Hundreds protest in Shanghai over ban on selling converted flats
Rare demonstration came after city authorities barred owners from selling apartments converted from office or commercial space
Hundreds of demonstrators have marched through a glitzy Shanghai shopping district protesting against changes to housing regulations, in a rare show of public dissent in the financial hub.
Footage of the protests shared on social media late on Saturday showed hundreds of demonstrators holding placards and shouting slogans while marching along Nanjing Roadin the city centre.
One video showed police setting up blockades and dragging a demonstrator away.
Media were ordered not to report on the demonstration, two local journalists said. Mentions of the protests on social media were scrubbed by censors.
Two witnesses said about 10 of the protesters who were hoisting banners and appeared to be leading the demonstrations were taken away by the police.
Protesters were angry about measures announced on May 17 to “clean-up and rectify” office projects that had been converted into flats. It is a grey area property developers had exploited by acquiring land cheaply outside of residential zones.
The government measures, part of a bid to keep property prices in check, require developers and buyers to remove alterations like separately installed toilets and kitchens before the converted flats can be sold on. This effectively renders them uninhabitable and worth a fraction of their purchase price.

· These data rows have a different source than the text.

Surrogate-model predictions for known or invented materials (not simulated directly):

## amorphous B81Si19 at 2.058 g/cm³
ML-r2SCAN+rVV10 results
remark: a learned potential made the glass
ΔE_form: 0.32 eV atom⁻¹

## ThNa10K2Ge2Te11 [P-1, no. 2]
ML-r2SCAN+rVV10 results
incompressibility: 20.5 GPa

## Cr2ZnSe2S2 [C2/m, no. 12]
ML-vdW-DF3-opt2 results
predicted band gap E_g: 0.37 eV

## melt-quenched amorphous Fe79Zr12Ni9
ML-DFT (r2SCAN) results
remark: a learned potential made the glass; the modulus is about 15% above a fully relaxed glass's
elastic modulus: 130 GPa

## amorphous Si40Ge6Se54
ML-DFT (r2SCAN) results
remark: a learned potential made the glass
ε_s: 8.1

## glassy 80.4HfO2·9.5Ta2O5·7.8ZrO2·2.2La2O3
ML-r2SCAN+rVV10 results
remark: a learned potential made the glass
elastic modulus: 137 GPa

## SnCa2S4 [I-4, no. 82], Sn_{i}
ML-r2SCAN+rVV10 with HSE06 band edges results
remark: further charges may be stable
donor level (0/+1) above E_v: 1.96 eV

## BaV2As2 [I4/mmm], (116) surface
ML-DFT (r2SCAN) results
work function: 3.19 eV

## glassy 79GeO2·13PbO·8SiO2
ML-DFT (r2SCAN) results
remark: a learned potential made the glass
ε_s: 7.46

## La2LiSbO6 [P2_1/c, no. 14]
ML-DFT (r2SCAN) results
remark: without LO-TO splitting
ω_max(Γ): 662 cm⁻¹

## CsRu2Br2 [I4/mmm]
ML-DFT (r2SCAN) results
modulus of rigidity (G): 15.9 GPa

## Zn4Ti3O10 [Pbca], (010) surface, from the bulk band edges
ML-DFT (r2SCAN) results
VBM depth below vacuum: 6.76 eV

## a-HfO2 with a Bi3Ru overlayer
ML-DFT (r2SCAN) results
remark: a learned potential made the glass
ideal work of separation with unrelaxed surfaces: 0.14 J m-2

## (12-30)-oriented Mo3RaTe3 surface [P6_3/m, no. 176]
ML-DFT (r2SCAN) results
oxygen adsorption energy calculated with the r²SCAN functional: -0.12 eV

## glassy Sn14Ge7Se79
ML-r2SCAN+rVV10 results
remark: a learned potential made the glass
ρ: 4.53 g/cm³

## Ta2SrLi2O7 [I4/mmm, no. 139]
ML-DFT (r2SCAN) results
formation enthalpy: -3.05 eV atom⁻¹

A total of 17 million square metres of such projects were targeted by the campaign, the Shanghai government said on its social media account, of which five million square metres had already been delivered to buyers.
Two disgruntled buyers of such converted flats, who did not join the protest, said the de facto ban on trading them was “disgusting and outrageous”.
“Local authorities should be accused of dereliction of duty because they failed to stop the so-called illegal business when the market appeared to be strong,” Vicent Gu, a 43-year-old who bought a converted flat in Jiading district, said.
“Some underprivileged local residents chose to buy this kind of apartment because of affordability. They aren’t able to own a residential property based on the current high prices.”
A local official, speaking on condition of anonymity, said public reactions to the converted flat issue had been closely monitored in the past two months, as the Shanghai government was worried about potential social disorder arising from the issue.
Clement Luk, a senior executive for Centaline in Shanghai, said many buyers from other provinces bought such converted flats for their own use, because they were not subject to government price controls. “The drastic change in policy has severely affected the resale value of these apartments,” he said.